-1

Our customer urges us to replace unsafe c functions, like snprintf/sscanf/strncat..., with safe versions as snprintf_s/sscanf_s/strncat_s... in our products.

More than replacement, i wonder if any tips on compile/link control to disable our software engineers from using these unsafe c functions in future?

Thanks.

Novak
  • 3
  • 3
  • 1
    You could create a `.h` file with `#define` directives that replace the functions to avoid, and mandate the use of the `.h` file. – ikegami May 08 '20 at 03:13
  • What tool chain are you using? Microsoft's compiler already throws warnings or errors when you use any of the unsafe library calls. – jwdonahue May 08 '20 at 03:34
  • Your customer should really rethink that request... This [old question](https://stackoverflow.com/questions/372980/do-you-use-the-tr-24731-safe-functions) goes over some of the reasons why they're bad. – Shawn May 08 '20 at 06:33
  • The best solution here is to implement code reviewing and testing. – Cheatah May 08 '20 at 06:55

2 Answers2

1

GCC allows poisoning functions that you don't want to use.

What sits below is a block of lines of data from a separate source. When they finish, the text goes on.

Ag3P11 (space group Cm, No. 8) (-3% biaxial strain parallel to (001)) was studied in SCAN, where its direction-averaged hole mass mh (harmonic mean) equals 0.356 m₀.
1T-silicon ditelluride was studied in r2SCAN+D4, where its DOS within ~0.2 eV of EF equals 0.421 states/eV per atom and its average vF equals 4.993 10⁵ m/s.
AlBNP (space group P3m1, No. 156) was studied in DFT-LDA, where its DOS within ~0.4 eV of EF equals 0.133 states/eV per atom.
BaCaBiBr (space group R-3m, No. 166) was studied in HSE06 hybrid DFT (remark: doubtful: it includes the strain energy of another functional's geometry), where its formation enthalpy equals -1.61 eV/atom.
Within HSE06 hybrid DFT, Ti6Al2PN (space group C2/m, No. 12) is found to have a DOS within ~0.2 eV of EF of 0.469 states/eV per atom.
Within evGW0@r2SCAN, C2H2N2S2 (space group Pbca, No. 61) (under 4.5 GPa) (remark: doubtful: the cells may differ in a second way, such as a distortion that only some of them made, so their differences needn't come from the stated change) is found to have a calculated VBM–CBM gap of 4.73 eV.
Within HSEsol+SOC, NbMo4PtAl2 (space group Pm, No. 6) is found to have a calculated VBM–CBM gap of 0.00 eV.
ZrPdPtTl (space group F-43m, No. 216) was studied in OFR2, where its formation enthalpy equals -0.58 eV/atom.
Ni2CoAl3 (space group Cmmm, No. 65) was studied in DFT (PBEsol), where its DOS within ~0.2 eV of EF equals 0.581 states/eV per atom.
W2RuPt2Si4 (space group P3m1) was studied in DFT (PBEsol) (remark: without LO-TO splitting), where its highest phonon wavenumber at q = 0 (without LO–TO splitting) equals 354 cm^-1.
Within HSE06+D3, C6H9N3Se2 (space group P21) is found to have an atomic volume of 13.3 Å³/atom.
Within DFT (PBEsol), FeV2Si2 (space group P4/mbm) is found to have an atomic volume of 12.3 Å³/atom.
Sm4SbSe3 (space group I4/mmm, No. 139) (-3% biaxial (001) strain at constant perpendicular cell length) was studied in DFT (PBEsol), where its magnetization M equals 2.86 Bohr magnetons per atom.
Cs2CuAuCl6 (space group I4/mmm, No. 139) was studied in GAM, where its softest optical mode frequency at q = 0 (negative if unstable) equals 39.52 cm^-1.
ZnCN2 (zinc carbodiimide) (space group R-3m, No. 166) was studied in r2SCAN meta-GGA, where its calculated VBM–CBM gap equals 2.51 eV. In the lab, ZnCN2 (I-42d) shows a band gap of 4.32 eV (indirect gap).
InAl3N2As2 (space group Cmm2, No. 35) was studied in OFR2 (remark: doubtful: it relaxed to a cell whose proportions differ from the given one's by over 8%), where its DOS within ~0.2 eV of EF equals 0.154 states/eV per atom.
Within r2SCAN+rVV10, Hf5SSe4Te5 (space group P3m1, No. 156) is found to have a DOS within ~0.4 eV of EF of 0.220 states/eV per atom.
Within r2SCAN meta-GGA, NaAuTe2 (space group C2/m, No. 12) (-1% biaxial strain parallel to (001)) (remark: doubtful) is found to have a lattice parameter c of 6.895 angstrom and a strain along the (001) plane normal of 0.780 %.
Within DD-r2SCANH, CO (carbon monoxide) (space group Pnma, No. 62) (under 1 GPa) is found to have a calculated smallest valence-to-conduction band gap at the same k-point of 11.08 eV.
orthorhombic tridymite (silicon(IV) oxide) (space group C2221, No. 20) (+1% [100] uniaxial strain) was studied in DFT (PBEsol) (remark: doubtful), where its direction-averaged hole mass mh (harmonic mean) equals 2.306 m₀.
Within DFT-LDA, Sn3Se4Te2 (space group Cm, No. 8) (under 4.5 GPa) is found to have a DOS within ~0.2 eV of EF of 0.404 states/eV per atom.
C14H16N2S6 (space group P-1, No. 2) (under 4 GPa) was studied in r2SCAN+D3(BJ), where its cell length a equals 4.123 angstrom, its cell length b equals 9.154 angstrom, its lattice parameter c equals 9.602 angstrom, its ρ equals 1.896 g/cc and its mean distance to the closest neighbouring atom equals 1.238 angstrom.
Mg4SSe3 (space group Amm2, No. 38) (+3.6% biaxial (001) strain at constant perpendicular cell length) was studied in mTASK, where its electron effective mass m* equals 0.30 m₀.
Within rev-vdW-DF2, NbWMoS6 (space group P3m1, No. 156) (-3% [11-20] uniaxial strain) is found to have a DOS within ~0.2 eV of EF of 0.292 states/eV per atom.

This can be done using pragma preprocessing directive. For example, the below code won't compile on GCC since printf is marked as poisoned.

# pragma GCC poison printf

# include <stdio.h>

int main()
{
  printf("Hello World");
  return 0;
}

EDIT: Pragmas are compiler dependent. So if you are using pragmas for poisoning, I'd suggest using them with conjunction of #ifdef and #warning or #error to check compilers as well.

#ifdef __GNUC__
# pragma GCC poison printf
#else
#warning Compiling with compiler other than gcc. Use of unsafe functions not tested
#endif

For checking compilers, refer How to #ifdef by CompilerType ? GCC or VC++

Abhay Aravinda
  • 878
  • 6
  • 17
  • GCC poisons stl and system apis as side effect, which is unexpected and not helpful in a big existing project. I can put all the poisons in a separate header, but I cannot manually include it in every source file and make it the last included to not poinson system libs. Any automatic approach on helping this? Thanks. – Novak May 15 '20 at 03:20
  • @Novak Do you have a specific list of system libraries that are being affected? If yes, then in the same header file containing poisons, you can also warn/poison header guards of those system libraries to ensure they are included before. If you don't have a list of libraries, then it's probably better not to use pragma. As of now, I can't think of a simple way. – Abhay Aravinda May 15 '20 at 13:14
0

First of all, you could just redefine them like #define snprintf snprintf_s. Their signatures are equal.

If you just want to generate a compiler error, the easiest way would be to always include a header with redefinitions of all functions you would like to block.

Theses redefinitions can generate a syntax error and also give the user the reason for the error:

#include <stdio.h>

#define snprintf {"Unsafe! Use snprintf_s instead!"}
#define sscanf {"Unsafe! Use sscanf_s instead!"}
#define strncat {"Unsafe! Use strncat_s instead!"}

You can create such a header (let's call it force_safe.h) and include it in the beginning of every source file. In GCC you can also do this in the compiler flags (eg. gcc -iforce_safe.h ...).